The Razorback offense does a lot of things well, but the most dangerous part of their scheme is the drop back passing game. Arkansas does a great job attacking different areas of the field, and this post will be broken down into 2 parts; how they attack inside the hashes and how they attack outside the hashes. Each video was cut from various highlights from the season, taken from 6 different SEC contests. The breakdown is then simplified with labels to each of the basic schemes being used in each video. The video is also slowed down to hopefully allow the viewer to easier follow the action of the clips.
Arkansas Drop Back Passing Game – Inside the Hashes
The first set of clips looks at multiple ways Arkansas will get the ball to many of their talented receivers in the middle of the field, but especially their very talented tight end. Of course these plays also have routes outside the hashes, but the focus is on where the ball was completed on each play.
TE Crossing Routes
The first set of clips will focus on how Arkansas gets the ball to their tight in the middle of the field. Often Arkansas uses crossing route combinations of various depths, usually focusing short (0-5 yards) or intermediate (10-15). Here you see the tight end working the middle of the field at multiple depths.
TE Curl Routes
The next set of clips is similar, but here the tight end will find the hole in the zone and sit at depths of 5-15 yards.
WR Cross Routes
This set of clips often take a lot of time and protection by Arkansas offensive front, but the Razorbacks also like to take their talented receivers on shorter (5-10 yard) routes completely across the formation. Often they are looking to pick off defenders with crossing routes coming from the opposite direction or with officials.
WR Curl Routes
Like with the tight end, when Arkansas catches you in zone coverages they will find holes in the interior parts of the zone and curl receivers into the gaps for solid gains.
WR Post Routes
This clip differs slightly because here the route is deeper than the short crossers and attempts to get the ball over the linebackers and underneath the safeties.
The final clip attacks the deep middle of the field by running an inside receiver between the hashes. Vertical routes outside the hashes pull the safeties outside opening up the middle of the field.

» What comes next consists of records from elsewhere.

Calculated properties

| formula | symmetry | system | theory | remark | result |
|---|---|---|---|---|---|
| amorphous Al$_{2}$O$_{3}$ sandwiched between Mo(110) electrodes with 6.2 additional O atoms/nm² | - | interstitial N (1.3 Å outside the electrode's outer plane; nearest its centre are N at 0.0 Å, Al at 1.9 Å and Mo at 2.0 Å) in a stack | PBEsol on r2SCAN geometries | atoms' shifts narrowly missed their lab check; one small model of the interface; the stack has a lower, rebuilt form; includes a wider rearrangement of the stack | defect-induced O 1s core-level binding energy shift (initial-state approximation, single atom at 2.8 Å from the defect centre, higher-valued of 2 groups there) -0.28 eV; initial-state O 1s XPS shift produced by the defect at a single atomic site 3.0 Å from its center -0.04 eV; defect-induced initial-state O 1s binding-energy shift for one atom 3.1 Å from the defect center (lower-valued of 2 site types at that distance) -0.60 eV; change in O 1s binding energy on introducing the defect (initial-state model, 2-atom average for the higher-valued of 2 kinds of site 3.1 Å from the defect centre) -0.06 eV; initial-state Mo 3d XPS shift produced by the defect at a single atomic site 3.2 Å from its center -0.05 eV; initial-state O 1s XPS shift produced by the defect at a single atomic site 3.4 Å from its center -0.24 eV |
| first intermediate in the aqueous cleavage of the Si-H bond of Si(OSiH3)2(SiH3)-H (a cluster model of silicon's native oxide) by HF2⁻ | - | 3 further explicit waters, etchant at 1 mol/L, associative path; at this point: adduct | B3LYP-D4/C-PCM | - | Si-H bond distance (bond to the leaving group) 1.481 angstrom |
| AlN(10$\bar{1}$0) (clean surface) | - | N atom (bonded to 2 H and C, and to Al of the surface; donating an H bond to N) of intact adsorbed aniline, coverage = 1.08/nm2 | r2SCAN ΔSCF on r2SCAN+rVV10 geometries | not checked against measurements | N 1s photoemission binding-energy shift ΔE$_{b}$ from the N site bonded to 2 H and C in an isolated aniline molecule 0.51 eV; initial-state part of the N 1s shift (relative to N bonded to 2 H and C in gaseous aniline) 2.07 eV; final-state (screening) part of the N 1s shift (relative to N bonded to 2 H and C in gaseous aniline) -1.56 eV |
| alpha-Al$_{2}$O$_{3}$ | - | carbon replacing aluminum complexed with an aluminum monovacancy, charge +1, spin 3/2, about C1 symmetry, nucleus: O with 4 Al at 1.85 to 2.07 Å, 2.44 Å from the atom with the most spin | r2SCAN on HSE06 geometries | a state with opposed spins is lower; the ground state is unsure; in a test radical the isotropic part was over 25% off the all-electron value | ¹⁷O Fermi contact term -9.22 MHz; ¹⁷O anisotropic HFCC A$_{aniso}$ (A∥ = A$_{iso}$ + 2A_aniso) -8.71 MHz |
| Re | P63/mmc | interstitial O at the I2 stacking fault on (0001) | RPBE on r2SCAN geometries | not checked against measurements | segregation energy at the lowest-energy site in the fault (negative = bound) -0.074 eV |
| beta-Si$_{3}$N$_{4}$ | - | interstitial hydrogen, charge state +1, free-carrier scattering neglected, defect concentration 1 × 10²⁰ cm⁻³, T = 300 K, RTA | r2SCAN + T-matrix and Boltzmann transport | this method missed its lab check on dopants that give free carriers; the defect's scattering is probably a little low; this method makes the pure crystal's conductivity far too high | frequency below which phonons contribute 50% of κ$_{L}$ 4.5 THz; Λ$_{ph}$ at 50% cumulative κ$_{ph}$ 300 nm |
| removal of one oxygen atom from an isolated SnO(OH) molecule to leave Sn(OH) | - | - | B2GP-PLYP-D3(BJ)//ωB97X-D3(BJ) | not checked against measurements | BDE at 0 K 3.45 eV |
| CH$_{3}$CCHC(CH$_{3}$)O/NiAl(110) with mixed Al/Ni termination | - | - | rev-vdW-DF2 | - | closest C(ads)–Al(surf) contact 2.02 angstrom; closest C(ads)–Ni(surf) contact 1.96 angstrom; closest O(ads)–Al(surf) contact 1.91 angstrom; max. C-C bond length (adsorbate) 1.52 angstrom; r(C–O) within the adsorbate 1.48 angstrom |
| the reactant complex of the gas-phase reaction Hf(CH3O)(MeCp)2(CH3) + B(OH)(OSiH3)2 → Hf(OB(OSiH3)2)(MeCp)2(CH3) + CH3OH | - | singlet; second reactant: a molecular model of boron's hydroxyl; surface modeled: silica | r2SCAN-D4//ωB97X-D3(BJ) | not checked against measurements | H$_{rel}$ (298 K, separated reactants as zero) -41.1 kJ/mol |
| monoclinic HfO$_{2}$ | - | osmium replacing hafnium, lowest-energy configuration for each charge state | DD-r2SCAN | not checked against measurements | (0/-) thermodynamic transition level above the valence band edge 3.99 eV; rate of change with pressure of E$_{T}$ − E$_{V}$ for the (0/-1) level 17 meV/GPa; ∂(E$_{CBM}$ − ε(0/-1))/∂P -10 meV/GPa |
| Si3Ge (P-4m2) with Al on 1.04% of the Si sites (3.8×10²⁰ cm⁻³) | - | ordered alloy, periodic array of neutral dopants, site beside 2 Si and 2 Ge, at the undoped r2SCAN lattice, site symmetry mm2, no spin-orbit coupling | DFT-r2SCAN | not checked against measurements; another form is close in energy, and other methods may prefer it | free-hole density normalized to the dopant density (p/N$_{dop}$) 1 |
| gaseous NbCl5(NH3) | - | name: amminepentachloroniobium | ωB97X-D3(BJ) | - | zero-point energy E$_{ZP}$ 1.263 eV |
| H$_{2}$S on an initially clean (110) surface of InP | - | molecularly adsorbed at 0.68 per nm² | r2SCAN+rVV10 | - | shortest bond length between an S atom of the adsorbate and an In atom of the surface 2.74 angstrom; maximum change in S–H bond length upon adsorption 0.030 angstrom |
| H interstitial near the amorphous HfO$_{2}$/amorphous SiO$_{2}$ interface | - | depth of 2.3 Å in amorphous SiO$_{2}$ from interface 2, 1 O neighbor(s) in charge state +1, 1 Si neighbor(s) in charge state -1 | DFT-HSE06 | one site in one model; not converged with the cell's size; its depth differs with its charge; this method missed its lab check; includes rebonding | offset ΔQ of the potential energy minima in the configuration coordinate diagram, +1/-1 12.1 amu^½ Å |
| Sn_In-H complex near the a-HfO$_{2}$/a-In$_{3}$GaZn$_{2}$O$_{8}$ interface | - | depth in a-In$_{3}$GaZn$_{2}$O$_{8}$ = 1.5 Å, relative to interface 1 | TASK | one site in one model; shallow levels aren't counted | stable charge state at the VBM of amorphous In$_{3}$GaZn$_{2}$O$_{8}$ 2 e; q at E$_{F}$ = E$_{CBM}$ of amorphous In$_{3}$GaZn$_{2}$O$_{8}$ 0.00 e |
| w-Al$_{0.67}$Sc$_{0.33}$N with Mg at 12.5% of the metal sites and charge-balancing vacancies at 4.17% of the N sites | - | cell and ions relaxed to zero stress, single Al$_{26}$Sc$_{16}$Mg$_{6}$N$_{46}$ SQS cell | r2SCAN+rVV10 | this method missed its lab check | high-frequency relative permittivity ε$_{∞}$ perpendicular to c 5.06; high-frequency relative permittivity ε$_{∞}$ along c 5.45 |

Arkansas Drop Back Passing Game – Outside the Hashes
Arkansas does a great job with their route combinations on both outside thirds of the field. Here they put a lot of pressure on both man and zone defenses by getting 2 to 3 receivers at various depths giving Wilson fairly simple reads.
RB Flat and Swing Routes
The first set of clips show the great job Arkansas does getting the ball to backs out of the backfield in their drop back passing game. They will run their back through the formation and then out into the flat or swing him out of the backfield. This puts a ton of pressure on linebackers to be sound in their coverages and gives the Razorbacks coverage mismatches.
Vertical – Flat/Out/Swing
These combinations show the outside receiver in the formation running vertical routes (or in some cases the outside 2 receivers in trips formations) or fades while the inside receiver runs a quick flat/out route or send a running back to the play side on a swing. These combinations put extreme pressure on cover 2 zones and put the corner in a bind. The also put pressure on man coverage, especially to cover the inside receiver on a quick route. As you can see Wilson will hit the flat/out route, then come back and hit the verticals of the fade underneath the cover 2 safety.

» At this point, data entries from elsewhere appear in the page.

r2SCAN-D4//ωB97X-D3(BJ) gives the gas-phase dissociative ionization e⁻ + CoF(CO) → Co(CO) + F⁺ + 2 e⁻ (remark: not checked against measurements) a thermochemical threshold at 0 K of 23.10 eV.
ωB97M-V//ωB97X-D3(BJ) predicts that the gas-phase dissociative ionization e⁻ + PtHMe3 → PtMe3⁺ + H + 2 e⁻ (remark: not checked against measurements) has a thermochemical threshold at 0 K of 8.90 eV.
PBE0-D3(BJ)//ωB97X-D3(BJ) gives gas-phase negative ion formation via e⁻ + ScCl$_3$(AsH$_3$) → ScCl$_2$(AsH$_3$)⁻ + Cl (remark: not checked against measurements; a ground state's spin is unsure) a thermochemical threshold at 0 K of 4.27 eV.
CCSD(T)//ωB97X-D3(BJ) gives the ionizing electron–Rh(SiH$_3$)(CO) collision yielding a rearranged Rh(SiH$_3$) cation, neutral CO and 2 free electrons in the gas phase (remark: not checked against measurements; some of this molecule's thresholds have a large triples correction) a thermochemical threshold at 0 K of 9.51 eV.
r2SCAN-D4//ωB97X-D3(BJ) gives the polar dissociation of an isolated SnF$_4$(PH$_3$) molecule to SnF$_4$⁻ and PH$_3$⁺ by electron impact (remark: not checked against measurements) a thermochemical threshold at 0 K of 7.76 eV.
PBE0-D3(BJ)//ωB97X-D3(BJ) predicts that the reaction GeF$_3$(OH)(g) + e⁻ → GeF$_2$(OH)⁺(g) + F(g) + 2e⁻ (remark: not checked against measurements) has a thermochemical threshold at 0 K of 14.41 eV.
r2SCAN-D4//ωB97X-D3(BJ) predicts that the gas-phase ion-pair formation e⁻ + PH(OMe) → PH⁻ + OCH3⁺ (rearranged) + e⁻ (remark: not checked against measurements) has a thermochemical threshold at 0 K of 9.61 eV.
r2SCAN-D4//ωB97X-D3(BJ) predicts that the gas-phase dissociative electron attachment e⁻ + TeHEt → TeEt + H⁻ (remark: not checked against measurements) has a thermochemical threshold at 0 K of 1.99 eV.
ωB97M-V//ωB97X-D3(BJ) predicts that the polar dissociation of an isolated FeCl$_2$(CO)$_4$ molecule to FeCl$_2$(CO)$_3$⁻ and CO⁺ by electron impact (remark: not checked against measurements) has a thermochemical threshold at 0 K of 12.28 eV.
PBE0-D3(BJ)//ωB97X-D3(BJ) gives the ionizing electron–Mo(C$_6$H$_6$)(CO) collision producing Mo(C$_6$H$_6$) + CO⁺ + 2e in the gas phase (remark: not checked against measurements) a thermochemical threshold at 0 K of 16.16 eV.
r2SCAN-D4//ωB97X-D3(BJ) predicts that the gas-phase dissociative ionization e⁻ + SiMeCl2 → SiCl2⁺ + CH3 + 2 e⁻ (remark: not checked against measurements) has a thermochemical threshold at 0 K of 11.46 eV.
r2SCAN-D4//ωB97X-D3(BJ) gives dissociative electron capture by Sn(SH)$_3$ in the gas phase giving Sn(SH)$_2$ + SH⁻ (remark: not checked against measurements) a thermochemical threshold at 0 K of -0.85 eV.
ωB97M-V//ωB97X-D3(BJ) predicts that the gas-phase ion-pair formation e⁻ + NbEtCl4 → NbCl4⁻ + C2H5⁺ + e⁻ (remark: not checked against measurements; far from the other functionals) has a thermochemical threshold at 0 K of 6.77 eV.
r2SCAN-D4//ωB97X-D3(BJ) gives the gas-phase ion-pair formation e⁻ + ZnEt(OH) → Zn(OH)⁻ + C2H5⁺ + e⁻ (remark: not checked against measurements) a thermochemical threshold at 0 K of 9.57 eV.
CCSD(T)//ωB97X-D3(BJ) gives the gas-phase dissociative ionization e⁻ + AgCl(CNMe) → AgCl + CNMe⁺ + 2 e⁻ (CNMe: methyl isocyanide) (remark: not checked against measurements) a thermochemical threshold at 0 K of 12.97 eV.
CCSD(T)//ωB97X-D3(BJ) gives the NHI + H⁻ channel of DEA to gaseous NH$_2$I (remark: not checked against measurements) a thermochemical threshold at 0 K of 3.29 eV.
r2SCAN-D4//ωB97X-D3(BJ) predicts that the gas-phase ion-pair formation e⁻ + Ta(NtBu)H → Ta(NtBu)⁺ + H⁻ + e⁻ (remark: not checked against measurements; a ground state's spin is unsure; lacks the spin-orbit correction) has a thermochemical threshold at 0 K of 8.78 eV.
CCSD(T)//ωB97X-D3(BJ) gives the gas-phase electron-impact dissociative ionization TaO(NH$_2$)$_2$ + e⁻ → O⁺ + Ta(NH$_2$)$_2$ + 2e⁻ (remark: not checked against measurements) a thermochemical threshold at 0 K of 21.76 eV.
r2SCAN-D4//ωB97X-D3(BJ) predicts that the SiH + Br⁻ channel of DEA to gaseous SiHBr (remark: not checked against measurements) has a thermochemical threshold at 0 K of 0.45 eV.
B2GP-PLYP-D3(BJ)//ωB97X-D3(BJ) gives the gas-phase dissociative electron attachment e⁻ + RuCpH(CO) → RuCpH⁻ + CO (remark: not checked against measurements; a ground state's spin is unsure; spin-contaminated) a thermochemical threshold at 0 K of 1.85 eV.
ωB97M-V//ωB97X-D3(BJ) gives the ionizing electron–Ge(OH)$_3$ collision producing Ge(OH)$_2$ + OH⁺ + 2e in the gas phase (remark: not checked against measurements) a thermochemical threshold at 0 K of 14.97 eV.
CCSD(T)//ωB97X-D3(BJ) gives the gas-phase dissociative electron attachment e⁻ + GeH(NMe2) → Ge(NMe2) + H⁻ (remark: not checked against measurements) a thermochemical threshold at 0 K of 2.25 eV.
PBE0-D3(BJ)//ωB97X-D3(BJ) predicts that the ionizing electron–Ta(SH)$_4$ collision producing Ta(SH)$_3$ + SH⁺ + 2e in the gas phase (remark: not checked against measurements; a ground state's spin is unsure) has a thermochemical threshold at 0 K of 14.20 eV.
PBE0-D3(BJ)//ωB97X-D3(BJ) predicts that gas-phase negative ion formation via e⁻ + SnH$_3$(NiPr$_2$) → SnH$_2$(NiPr$_2$)⁻ + H (remark: not checked against measurements) has a thermochemical threshold at 0 K of 1.08 eV.
PBE0-D3(BJ)//ωB97X-D3(BJ) gives the ionizing electron–MgCl(SH) collision producing MgCl + SH⁺ + 2e in the gas phase (remark: not checked against measurements) a thermochemical threshold at 0 K of 13.77 eV.
r2SCAN-D4//ωB97X-D3(BJ) predicts that the gas-phase dissociative electron attachment e⁻ + RuCp(allyl)(CO) → Ru(allyl)(CO) + Cp⁻ (remark: not checked against measurements) has a thermochemical threshold at 0 K of 2.47 eV.
B2GP-PLYP-D3(BJ)//ωB97X-D3(BJ) predicts that gas-phase negative ion formation via e⁻ + W(O)H → WO⁻ + H (remark: not checked against measurements) has a thermochemical threshold at 0 K of 1.75 eV.
r2SCAN-D4//ωB97X-D3(BJ) gives the gas-phase dissociative ionization e⁻ + GaMe2(OH) → GaMe2⁺ + OH + 2 e⁻ (remark: not checked against measurements) a thermochemical threshold at 0 K of 10.54 eV.
r2SCAN-D4//ωB97X-D3(BJ) gives the formation of the CrO⁺/F⁻ ion pair in electron collisions with free CrOF molecules (remark: not checked against measurements) a thermochemical threshold at 0 K of 10.81 eV.
r2SCAN-D4//ωB97X-D3(BJ) predicts that the gas-phase dissociative electron attachment e⁻ + Zr(vinyl)(OMe)3 → Zr(OMe)3⁻ + C2H3 (remark: not checked against measurements) has a thermochemical threshold at 0 K of 3.01 eV.
B2GP-PLYP-D3(BJ)//ωB97X-D3(BJ) gives the gas-phase dissociative electron attachment e⁻ + SiHFClBr → SiHFCl + Br⁻ (remark: not checked against measurements) a thermochemical threshold at 0 K of 0.81 eV.
CCSD(T)//ωB97X-D3(BJ) predicts that the CO⁺ + Mo(CO)(PH3) + 2e⁻ fragmentation channel of gas-phase Mo(CO)2(PH3) under electron impact (remark: not checked against measurements; some of this molecule's thresholds have a large triples correction; a ground state's spin is unsure) has a thermochemical threshold at 0 K of 16.55 eV.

In this clip there is no underneath route. The deep safety attempts to take the inside receiver man and has no chance. Granted, both receivers make the mistake of running their routes to essentially the same location, but it still ends up a big play for Arkansas.
Slant – Flat/Swing
In these clips the outside receiver runs a slant route and the inside receiver runs a flat route or swing route from a back. In both the receiver finds the hole in the zone while the flat or the swing holds the cover 2 corner who has to cover the short outside route.
Slant – Corner
A similar combination, the outside receiver runs the same slant route, but the inside receiver runs a deeper corner route 10-15 yards down the field. This works as a pick play against man defenders, but is also a good route to attack the gap against cover 2 zones.
Slant – Vertical
Again the outside receiver runs the slant, but here the inside receiver runs a vertical. Often defenses get caught with a linebacker or safety caught covering the inside receiver which is a huge mismatch in the Razorback’s favor.